In what has been scaled back to a less-than-24-hour visit, Mr. Obama also announced a few initiatives. He said he would push the United States Senate to ratify a treaty aimed at regulating the trafficking of certain types of guns in the Americas – a measure that was signed by President Clinton in 1997 but never ratified. In addition, he said that the US and Mexico, in tandem with other countries in the hemisphere, will pursue a clean-energy partnership.
The president sought to stress that the two countries were not linked solely by the challenges they share. "Our relationship is not defined only by these problems," he said in an afternoon press conference with Mexican President Felipe Calderón. "It is also defined by our opportunities."
During the press conference, Mr. Obama directly addressed controversial issues such as immigration and the violence sparked by drug wars here. In previsit interviews, Mr. Calderón told US media that he would ask for a reinstatement of the lapsed assault-weapons ban. Obama acknowledged that as a candidate he supported reinstating the ban that lapsed in 2004, but that it would be wiser turn to more realistic pursuits, like better enforcement of existing laws.
"I haven’t changed my opinion. [The ban] would make sense, I continue believing that," he said. "[But] none of us is under the illusion that reinstating the ban would be easy."
The goal, both Obama and Calderón emphasized, is not a utopian elimination of drugs and related violence, but a reduction to a more manageable level.
"Are we going to eliminate all drug flows? Are we going to eliminate all guns over the border? That’s not a not realistic objective," Obama said. "What is a realistic objective is to reduce it so significantly – so drastically that it becomes once again a localized criminal problem as opposed to a major structural problem."
Calderón seconded Obama’s more modest aims. A medium-term goal for Mexico is a full reform of its police, cutting corruption and boosting efficiency and capability, he said. "What we want is a technically and technologically advanced police force, and the help of the US will be fundamental in accomplishing that," he added.
Yet he tweaked the US for its high level of drug use, which feeds Mexico’s drug-trafficking gangs. "Of course drug trafficking cannot be ended by decree," he said. "As long as there is a high demand, there will be high supply."
Calderón asserted that during his two years and four months in office, more than 16,000 assault weapons have been seized in Mexico – and that 90 percent of them have come from the US.
A report released Thursday by the Violence Policy Center (VPC) in Washington appeared to back such assertions. US court records from southwestern states show that illegal gun traffickers smuggling firearms to Mexico are seeking a variety of weapons from US gun shops, the report concluded.
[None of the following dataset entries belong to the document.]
Compound & Space group & Case & observed & Functional & Remark & Result \\
\hline
C15 V$_{2}$Ta & - & - & band gap 0 eV (C-15, a metal, no gap) & PBEsol+DMFT & - & theoretical band gap 0.00 eV \\
Al7P4Sb3 & R3m & - & - & PBEsol & - & energy of formation -0.30 eV per atom \\
hexagonal HfC$_{2}$ & P6/mmm & - & - & rMS-RPBEl & - & energy of formation 0.75 eV per atom \\
monoclinic ZrLiAsO$_{5}$ & C2/c & - & - & PBEsol & - & lowest optical phonon at the zone centre (negative if imaginary) -130.9 cm⁻¹; mean electronic relative permittivity 3.612; long-wavelength refractive index (mean over directions) 1.901 \\
tetragonal PtWNb$_{6}$ & I4/mmm & - & - & HSE06 & - & lowest optical phonon at the zone centre (negative if imaginary) 106.5 cm⁻¹ \\
LaScPt2Zn & I-4m2 & +3% biaxial strain in the (001) plane & - & r²SCAN & without LO-TO splitting & top optical phonon 244 cm⁻¹ \\
tetragonal InAsS$_{4}$ & I-4 & - & - & PET-OMAD-S+D3(BJ) (machine-learned potential) & doubtful: it relaxed to a cell whose proportions differ from the given one's by over 8%; without LO-TO splitting & top optical phonon 402 cm⁻¹ \\
MnIr2Ga & Fm-3m & - & - & LDA & - & density of states within about 0.2 eV of the Fermi level 0.636 states/eV per atom; mean Fermi velocity 2.602 10⁵ m/s; spin polarisation near the Fermi level 95.07 %; largest spin moment on one atom 3.273 μB \\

Simulation summary

According to r²SCAN with independent particles and HSE06's gap, at long wavelengths, Ca2BiO6As in Cmc2_1, #36 has a zero-frequency birefringence at the independent-particle level of 0.085 and a long-wavelength refractive index (IPA) of 1.88.

At the r²SCAN+rVV10 level, Hg2CuBS4 in I-42m, #121 shows a modulus of elasticity in shear of 18 GPa and a Young's modulus (Y) of 50 GPa.

At the r²SCAN level, the (11-1) surface of AlNbO4 in P2/c shows a surface energy of 1.05 J/m^2.

According to r²SCAN+U, MoYO3 in Pnma, #62 has a mean free path at which the normalized cumulative κ_ph reaches 0.5 at room temperature in r²SCAN+U BTE calculations of 2.8 nm and a Γ_4ph/Γ_total of heat-carrying phonons at room temperature (r2SCAN+U, BTE) of 28.3 %.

These include semiautomatic assault weapons, armor-piercing handguns, and .50 caliber antiarmor sniper rifles.
On Immigration, Obama reiterated his determination to pass reform legislation this year. But he also said the US has "a legitimate concern" over the hundreds of thousands of undocumented immigrants who arrive from dozens of countries every year "without anyone knowing who they are."
Part of his goal, he said, is to provide those people with a path to legal status: "They need to come out of the shadows."
Calderón said that the only way to stop the migration "is to provide opportunities for our citizens" in Mexico. In the meantime, he added, the only option is to proceed with the kind of fair and just immigration reform Obama said he will seek this year.